The army which Domitian conducted or dispatched across the Danube met with a reverse, and the Iazyges allied themselves with their German neighbors, a peril not only to the Pannonian frontier but to the army in Dacia. The changed situation demanded a rapid decision. When Tiberius invaded Bohemia in AD 6, all Illyricum rose in his absence, and he was compelled to make terms with Maroboduus, recognizing him as a king and friend of the Roman People. Decebalus had been hard pressed: he had asked for peace before, more than once, and even now that Germans and Sarmatians were in arms against his enemy he had no wish to continue the struggle. On both sides expediency prevailed and honor was saved. Decebalus gained Roman recog­nition, and more than that, the Roman support for which Maroboduus vainly hoped and vainly appealed. Domitian lent him skilled workmen and engineers and promised an annual subsidy. A well-grounded distrust prevented Decebalus from putting his valuable person in the power of Rome. At a ceremony of vicarious homage Diegis, a Dacian prince, received a diadem from the hands of Domitian. In the course of the year the Emperor returned to Rome and celebrated with great pomp a double triumph over the Chatti and the Dacians.

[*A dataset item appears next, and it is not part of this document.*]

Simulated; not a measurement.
{"formula": "Nb3Zn2N", "space_group": "P4_132", "property": "Bader charges", "method": {"name": "r²SCAN, with Bader's analysis of the density", "program": "our DFT code", "known_error": "In our tests on over 100 crystals, our DFT code's and VASP's mean charges of an element differed by 0.01 e in the median, and by about 0.3 e at most, in perchlorates, where our DFT code's match a calculation with all the electrons."}, "notes": ["A Bader charge is not an oxidation state: in a salt it's usually smaller, and in an alloy it also counts how the atoms share the space.", "Our own script averages the atoms' charges, and gives any maximum of the density on a bond between two like atoms of a non-metal or metalloid to those atoms.", "Electrons between the atoms, as in an electride, count as an atom's unless the density has a maximum there."], "structure": {"cell": {"a": 6.977}, "sites": [["Nb", "12d", 0.125, 0.2077, 0.4577], ["Zn", "8c", 0.0719, 0.0719, 0.0719], ["N", "4a", 0.375, 0.375, 0.375]], "relaxed_in": "r²SCAN", "starting_structure": "a calculated one from the Alexandria database"}, "values": {"mean_charges_e": {"Nb": 0.93, "Zn": -0.51, "N": -1.76}, "mean_basin_volumes_Å3": {"Nb": 14.8, "Zn": 15.2, "N": 10.1}}, "ground_state": {"method": "r²SCAN", "program": "our DFT code", "energy_above_hull_meV_per_atom": 0, "magnetic_order": "none"}, "run_times": {"this_property": ["Our DFT code, r²SCAN single point with Bader charges (24 atoms, 256 k-points): 61 s on 4 vCPUs (AMD EPYC)."]}}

There remained other enemies. Before, or just after, the termination of the war in Dacia, a column was detached from the army of occupation and sent north-westwards across the Banat of Temesvar to take the Iazyges in the rear; it was led by a soldier of tried merit, Velius Rufus. Of the course taken by the war on the Pannonian front, nothing is known. Warfare might be supplemented by the resources of Roman diplomacy—either now or in the course of the next few years attempts were made to stir up the tribes in the rear of the recalcitrant Marcomanni and Quadi. Before now the Hermunduri had intervened in Bohemia to the advantage, if not with the encouragement, of the Romans: of their attitude at this time, however, there is no evidence. North of Bohemia in Saxony dwelt the Semnones, whose primacy among the Suebic tribes was consecrated by antiquity and religion: the visit which their king, accompanied by an influential priestess, paid to Domitian was hardly the result of chance or idle curiosity. Domitian also entered into negotiations with the powerful Lugii in Silesia, to whose aid he sent a small force of cavalry. By these means he sought to prevent the growth of a hostile power or confederacy with its centre in Bohemia—both the Semnones and the Lugii had once acknowledged the supremacy of Maroboduus—and he was able to isolate the Marcomanni and Quadi.

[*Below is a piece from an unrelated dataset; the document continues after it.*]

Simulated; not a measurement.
{"formula": "Ag6VF12", "space_group": "R-3", "property": "a calculation that gave no result", "of": {"calculation": "the electrons' response", "settings": {"functional": "hse06"}}, "method": {"name": "the electrons' response in HSE06, for the crystal as relaxed in r²SCAN", "program": "dft"}, "notes": ["The remaining notes are on the crystal's structure and ground state.", "r²SCAN can choose the wrong magnetic order, or give one to a crystal that really has none."], "caution": "The crystal's structure or ground state is in some doubt; see the notes after the results.", "structure": {"cell": {"a": 10.059, "c": 9.726}, "sites": [["Ag", "18f", 0.0363, 0.2471, 0.6485], ["V", "3a", 0, 0, 0], ["F", "18f", 0.0169, 0.2276, 0.3947], ["F", "18f", 0.0501, 0.1683, 0.8949]], "relaxed_in": "r²SCAN", "starting_structure": "a calculated one from the Alexandria database"}, "ground_state": {"method": "r²SCAN", "program": "dft", "energy_above_hull_meV_per_atom": 17, "magnetic_order": "antiferromagnetic"}, "notes_on_the_results": {"notes": ["The electrons, or their response, did not reach self-consistency.", "The remaining notes are on the crystal's structure and ground state.", "Without a U, the gap in r²SCAN of a compound with moments on an open d shell can be several times too narrow."]}, "run_times": {"this_calculation": ["HSE06 single point (38 atoms, 3×3×3 k-mesh, spin-polarised): 54 min on 16 vCPUs (Intel Xeon).", "HSE06 DFPT permittivity and Born charges with their ground state, stopped by an error, 2 runs (38 atoms, 3×3×3 k-mesh, spin-polarised): 8.1 to 9.4 h each on 32 vCPUs (Intel Xeon).", "Together these used 574 vCPU-hours."]}}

Despite the use of diplomacy and an increase of the garrison of Pannonia to a total of four legions, unrest prevailed along the middle course of the Danube, culminating in another Suebo-Sarmatian War. In the early spring of the year 92 the Iazyges crossed the river. A Pannonian legion met the invaders and perished in the encounter. It was probably XXI Rapax: a fitting end for a legion whose name and whose history were so intimately associated with scenes of violence and sedition. To replace this legion, Domitian summoned from Mainz its companion and associate in the recent civil war, XIV Gemina, and once again visited the endangered frontier. Detachments were drawn from the five legions of the Moesian provinces. Whether Decebalus lent help against the Iazyges is, like almost everything else about the war, unknown. Domitian assumed one imperatorial salutation and after an absence of eight months returned to Rome in January, 93. He did not celebrate the triumph which a servile Senate was ready to decree, but contented himself with depositing a wreath of laurel in the temple of Juppiter on the Capitol.

After this the Iazyges were kept in order—perhaps by fear of Dacia, their eternal enemy: but operations against the Germans in the autumn of the year 97 provided a happy omen for Nerva's adoption of Trajan and an additional name in the titles of each emperor.